The Philippine Institute of Seismology and Volcanology said the quake, which struck at 8.03am local time (12.03am GMT), hit southeast of Masbate province at a depth of 21km.
The seaside town of Cataingan, which sits several kilometres west of the epicentre in the Samar Sea, was left particularly battered.
“There are a lot of damaged houses,” said staff sergeant Antonio Clemente in Cataingan, home to about 50,000 people. “It was really strong,” he added.
Roads and bridges in the coastal town were also left cracked. Isagani Libatan, a Cataingan resident, said he was on his way to his aunt’s house for breakfast when his motorcycle suddenly swayed from left to right as the ground jolted.
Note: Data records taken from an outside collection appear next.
Calculated properties

According to DFT-r2SCAN, germanium substituting for silicon (Ge_Si) in tetragonal Co2Si2Zr [I4/mmm] (1 in 10) has a density of states within about 0.4 eV of the Fermi energy of 0.502 states/eV per atom.
According to DFT (LDA), the orthorhombic N2OTi2(010) surface [Cmc2_1] (6.0 Å film) has a calculated minimum direct energy gap of 2.144 eV.
According to DFT-HSE06, phosphorus substituting for germanium (P_Ge) (site 4 of 8) in monoclinic Ge11Si [C2] (1 in 33) has a calculated max. energy gap near E_F of 0.494 eV and a calculated ε(lowest unoccupied) − ε(highest occupied) of 0.000 eV.
At the PBEsol+SOC level, orthorhombic Hf2IrO8W [Cmmm] (remark: doubtful) shows a max. atomic spin moment m_s of 0.138 μB and a maximum absolute site-resolved orbital moment m_orb of 0.033 μB.
According to DFT-r2SCAN, the (110) surface of Hf5CoZn4 [P4/mmm] (6.8 Å film) has a surface energy per unit area of 1.9 J/m^2.
According to r2SCAN+rVV10, Ga substituting for Zn (site 2 of 2) in Zn2SiO4 [R-3] (1 in 12) (remark: doubtful) has a substitutional energy of 1.2 eV.
At the HSE12s level, the tetragonal Fe3MnNi2(110) surface [P4mm] (6.0 Å film) shows a total magnetic moment per atom of 2.6 μB/atom.
At the DFT-PBEsol level, a neutral O vacancy (next to 2 Bi and 1 Pt) in NiPtBi2O8 [P2/m] (24-atom cell, from the pure elements) (remark: doubtful) shows a formation enthalpy of 1.7 eV.
According to LAK, Hf5ZrCO2 [Cm] (remark: doubtful: it includes the strain energy of another functional's geometry) has a formation energy from the elements of -1.5 eV per atom.
At the DFT-HSE06 level, the cubic IrRhSnZn(110) surface [F-43m] (8.8 Å film) shows a calculated bandgap energy of 0.0 eV.
At the r2SCAN+SOC level, Li substituting for Cu in CaY2Cu [P4/mmm] (1 in 8) shows a density of states within about 0.4 eV of the Fermi energy of 1.057 states/eV per atom.
According to PBEsol+DMFT, the tetragonal Ga4Mn5V(110) surface [P4/mmm] (4.0 Å film) has a max. long-lived d moment (PM state) of 3.510 μB and a largest instantaneous d-electron local moment of 3.655 μB.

compound, symmetry, system, method, remark, result
Nb2Ru3Sn2, R3m, -, r2SCAN, -, high-frequency dielectric constant 28.2; lattice contribution to the permittivity ε_latt 29.4; refractive index n 5.31; birefringence magnitude 0.123; reflectance R (hν < Eg) 0.467; αel 26.4 Å³ per formula unit
colquiriite-type LiSAF, -, p-type transport, HSE06 with spin–orbit coupling, "The holes are so heavy that they may hop rather than move in bands, which the calculation assumes", maximum S²σ/τ at 300 K 6.5 ×10¹⁰ W/(m K² s); maximum S²σ/τ at 600 K 6.9 ×10¹⁰ W/(m K² s); maximum S²σ/τ at 900 K 6.9 ×10¹⁰ W/(m K² s)
CsCl-type AgSc, -, -, r2SCAN, -, one-dimensional rms displacement of Sc atoms at 0 K 0.050 angstrom; one-dimensional rms displacement of Ag atoms at 0 K 0.048 angstrom
MnPS4, C2/m, -, r²SCAN+rVV10, -, average frequency weighted by the Mn partial VDOS 257 cm-1; average frequency weighted by the P partial VDOS 289 cm-1; average frequency weighted by the S partial VDOS 268 cm-1
Ta3SbP6O24, R3, p-type transport, HSE06 with spin–orbit coupling, "The holes are so heavy that they may hop rather than move in bands, which the calculation assumes", Seebeck coefficient S at T = 600 K and doping concentration 1e+18 cm⁻³ 722 μV/K; Seebeck coefficient S at T = 600 K and doping concentration 1e+19 cm⁻³ 523 μV/K; Seebeck coefficient S at T = 600 K and doping concentration 1e+20 cm⁻³ 323 μV/K; Seebeck coefficient S at T = 600 K and doping concentration 1e+21 cm⁻³ 104 μV/K
Cs2SiSe4, C2/m, p-type transport, HSE06 with spin–orbit coupling, -, Seebeck coefficient S at T = 300 K and doping concentration 1e+18 cm⁻³ 604 μV/K; Seebeck coefficient S at T = 300 K and doping concentration 1e+19 cm⁻³ 406 μV/K; Seebeck coefficient S at T = 300 K and doping concentration 1e+20 cm⁻³ 213 μV/K; Seebeck coefficient S at T = 300 K and doping concentration 1e+21 cm⁻³ 35 μV/K
NbSiAs, P4/nmm, electrons in the conduction band, HSE06 with spin–orbit coupling, -, Seebeck coefficient S at T = 300 K and doping concentration 1e+18 cm⁻³ 2 μV/K; Seebeck coefficient S at T = 300 K and doping concentration 1e+19 cm⁻³ 2 μV/K; Seebeck coefficient S at T = 300 K and doping concentration 1e+20 cm⁻³ -3 μV/K; Seebeck coefficient S at T = 300 K and doping concentration 1e+21 cm⁻³ -31 μV/K
Be2PbK2F8, R-3m, electrons in the conduction band, r²SCAN with spin–orbit coupling, -, Seebeck coefficient S at T = 300 K and doping concentration 1e+18 cm⁻³ -719 μV/K; Seebeck coefficient S at T = 300 K and doping concentration 1e+19 cm⁻³ -521 μV/K; Seebeck coefficient S at T = 300 K and doping concentration 1e+20 cm⁻³ -324 μV/K; Seebeck coefficient S at T = 300 K and doping concentration 1e+21 cm⁻³ -137 μV/K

| crystal | symmetry | system | method | volume [Å³ per atom] |
|---|---|---|---|---|
| Cr2GeC MAX phase | P63/mmc | no spin | r²SCAN | 11.0 |
| V2OS3 | P2_1/m, monoclinic | - | r2SCAN+rVV10 | 16.8 |
| SrAl3B | P4mm, tetragonal | - | r²SCAN | 19.5 |
| MoCr3H4 | P6_3/mmc, hexagonal | - | GGA-PBEsol | 7.1 |
| MnOs | Pm-3m, cubic | - | r²SCAN | 13.4 |
| LaTa2NbN6 | C2/m | - | r²SCAN | 13.2 |
| CaGeO2(O2) | P2_1/c, monoclinic | - | r2SCAN+rVV10 | 11.0 |
| Co3Al2 | I4/mmm, tetragonal | - | r2SCAN+rVV10 | 11.4 |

Zn2PN3 (Cmc21), on the r2SCAN structure / LC-ωPBE / calculated least direct gap 10.49 eV
cesium gadolinium mercury selenide (CsGdHgSe3) (No. 63), r2SCAN+rVV10 optimized structure / PBE0 / calculated band gap 3.0 eV; vs experiment: band gap 2.53 eV (orthorhombic, single crystal, (001) face)
hexagonal ReB2 / HSE06, corrected for spin-orbit coupling / formation energy -0.5 eV/atom
lead manganese oxide (Pb2MnO4) (No. 114), based on the r²SCAN + U crystal structure / TASK / calculated band gap 1.5 eV
TlSe-type TlInSe2 / optB88-vdW / isotropic shear modulus 13.7 GPa / isotropic Young's modulus 35.3 GPa / isotropic Poisson's ratio 0.290 / elastic constant C11 42.9 GPa / elastic constant C12 17.6 GPa / elastic constant C13 15.9 GPa; vs experiment: C11 42.11 GPa (single crystal, ultrasonic pulse-echo overlap), C12 12.59 GPa (single crystal, ultrasonic pulse-echo overlap), C13 8.93 GPa (single crystal, ultrasonic pulse-echo overlap)
calcium tungsten oxide (CaWO4) (No. 88) / vdW-DF2 / formation energy -3.0 eV/atom; vs experiment: formation enthalpy -1645.2 kJ/mol, or -2.8418 eV/atom (scheelite, 298 K)
K3B6O10Br (No. 160) / HSE06 hybrid DFT / formation energy -2.5 eV/atom
cubic BaSnO3 / r2SCAN+D3 / bulk modulus 162 GPa; vs experiment: bulk modulus 145.87 GPa (cubic, ceramic, 298 K, about 95% dense, derived from measured E and G)
Cu2MgSiS4 (No. 31), r2SCAN-optimized structure / an optimally tuned hybrid with spin-orbit coupling / calculated band gap 3.4 eV; vs experiment: band gap 3.2 eV (powder, UV/Vis/NIR diffuse reflectance)
Ce15B8N25 (No. 167) / B3LYP / volume 13 Å³/atom; vs experiment: volume 13.38 Å³/atom (diffraction)
CsPbI2Br (Pnma) / vdW-DF-cx / lattice constant a 8.969 Å / lattice constant b 11.609 Å / lattice constant c 8.494 Å
KAg2PS4 (No. 121) / DFT (PBE) / formation energy -0.5 eV/atom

“I thought it was my tyre but people suddenly streamed out in panic from swaying houses then we lost power,” Mr Libatan told the AP by telephone, pausing briefly as he felt another fairly strong aftershock.
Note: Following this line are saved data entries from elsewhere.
Calculated properties

1T-HfS2 (space group P-3m1), interstitial Li; r2SCAN+rVV10 with HSE06 band edges (remark: a lower state may be missing); most positive stable charge 1 e; lowest stable net charge 0.00 e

DFT results

Crystal	Symmetry	Case	Functional	Remark	Result
Cu2Sb3	#167	(10-11) surface plane, thickness t = 11.2 Å	HSE06	-	density of states within about 0.2 eV of the Fermi level 0.320 states/eV per atom
Cu3Ni2Pt	#166	-	EAM (force field)	without LO-TO splitting	highest zone-center phonon frequency 295 cm-1
Be2MgS3	#9	(010) surface plane, thickness t = 10.9 Å	HSE06	-	calculated band gap 4.37 eV
Pt3TeSe5	#146	-	rVV10	without LO-TO splitting	highest zone-center phonon frequency 197 cm-1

DFT results

At the DFT-HSE06 level, a substitutional Sn impurity at the Ga site (Sn_Ga) (site 2 of 2) in Al4BGa3N8 in No. 8 (substitution level 1/12) shows a computed widest gap in the density of states around EF of 2.705 eV, a computed energy gap between occupied and unoccupied states of 0.810 eV, a net spin magnetic moment per cell of 1 μB and a maximum site-projected spin moment of 0.113 μB.

At the M06-SX level, CdS2Zn in No. 25 shows a computed widest gap in the density of states around EF of 2.584 eV and a computed energy gap between occupied and unoccupied states of 2.584 eV.

According to DFT-HSE06, a substitutional Pt impurity at the Mg site (Pt_Mg) in spinel Mg2O4Si (substitution level 1/16) has a computed widest gap in the density of states around EF of 3.106 eV, a computed energy gap between occupied and unoccupied states of 3.106 eV, a net spin magnetic moment per cell of 2 μB and a maximum site-projected spin moment of 1.327 μB. Measurements on undoped Mg2O4Si (forsterite, Pnma) find a band gap of 7.8 eV.

At the DFT-HSE06 level, LaO12Sc4Y3 in No. 6 shows a computed widest gap in the density of states around EF of 6.141 eV and a computed energy gap between occupied and unoccupied states of 6.141 eV.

Computed values

LAK predicts that orthorhombic intermetallic Ta₅VRhNi (Pmm2, no. 25) (remark: doubtful: it includes the strain energy of another functional's geometry) has a mixing energy relative to V₆RhNi and Ta₆RhNi in the Pm3̄ structure of 25.66 meV atom⁻¹.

rMS-RPBEl run on BaRuSbO6 [P312, #149], neutral Cu at an interstitial site, 27-atom supercell, elemental reference states (remark: doubtful: it includes the strain energy of another functional's geometry) finished: formation energy = 0.57 eV
r²SCAN run on La3Pd [Pnma], (100) surface, 3.6 Å film finished: theoretical band gap = 0.00 eV
HSE06+D3(BJ) run on tetradymite-type Sb2SeTe2 [R-3m], Hg substituting for Sb, 1 in 14 finished: theoretical gap between filled and empty levels = 0.000 eV
rev-vdW-DF2 run on Ba2Pt5Si [I4mm], In substituting for Si, 1 in 4 finished: density of states within about 0.4 eV of the Fermi level = 0.404 states/eV per atom
PBEsol run on VIr8, (110)-oriented film, roughly 11 Å in thickness, a {100} face of the cubic parent, outermost iridium substituted with copper finished: mean distance to the nearest neighbour = 2.543 Å, height between the outermost atoms = 9.107 Å, distance from a replaced site to the nearest atom of the rest of the film = 2.540 Å
GAM run on Mn2FeSn [F-43m, #216], neutral Mn on the Fe site, 32 atoms per supercell finished: density of states within about 0.4 eV of the Fermi level = 0.932 states/eV per atom, spin polarisation near the Fermi level = -40.65 %, net spin moment of the cell = 66.71 μB, largest spin moment on one atom = 3.215 μB
SCAN+rVV10 run on V2IrCo2 [P4/mbm, #127] (remark: doubtful: it includes the strain energy of another functional's geometry) finished: formation energy = -0.27 eV/atom
r²SCAN run on Y2RuF2 [I4/mmm, #139], (101) face, film thickness 13.5 Å finished: mean distance to the nearest neighbour = 2.385 Å, distance between the film's outermost nuclei = 14.98 Å, shortest distance between two atoms = 2.223 Å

Police colonel Joriz Cantoria of the Masbate provincial police said in an initial report that a retired police officer had died after being hit by a collapsed wall in his home.
Mr Cantoria also reported damage to Cataingan’s port and the public market.
“Masbate is conducting search and retrieval operations,” Mr Cantoria confirmed.
So far at least 14 aftershocks have been recorded by the Philippine seismology office, with the strongest registering at a magnitude of 3.5.
The Philippines lies in the Pacific “Ring of Fire”, an arc of faults around the Pacific Ocean where most of the world’s earthquakes occur. It’s also lashed by about 20 typhoons and storms each year, making it one of the world’s most disaster-prone countries.
A magnitude 7.7 quake killed nearly 2,000 people in the northern Philippines in 1990.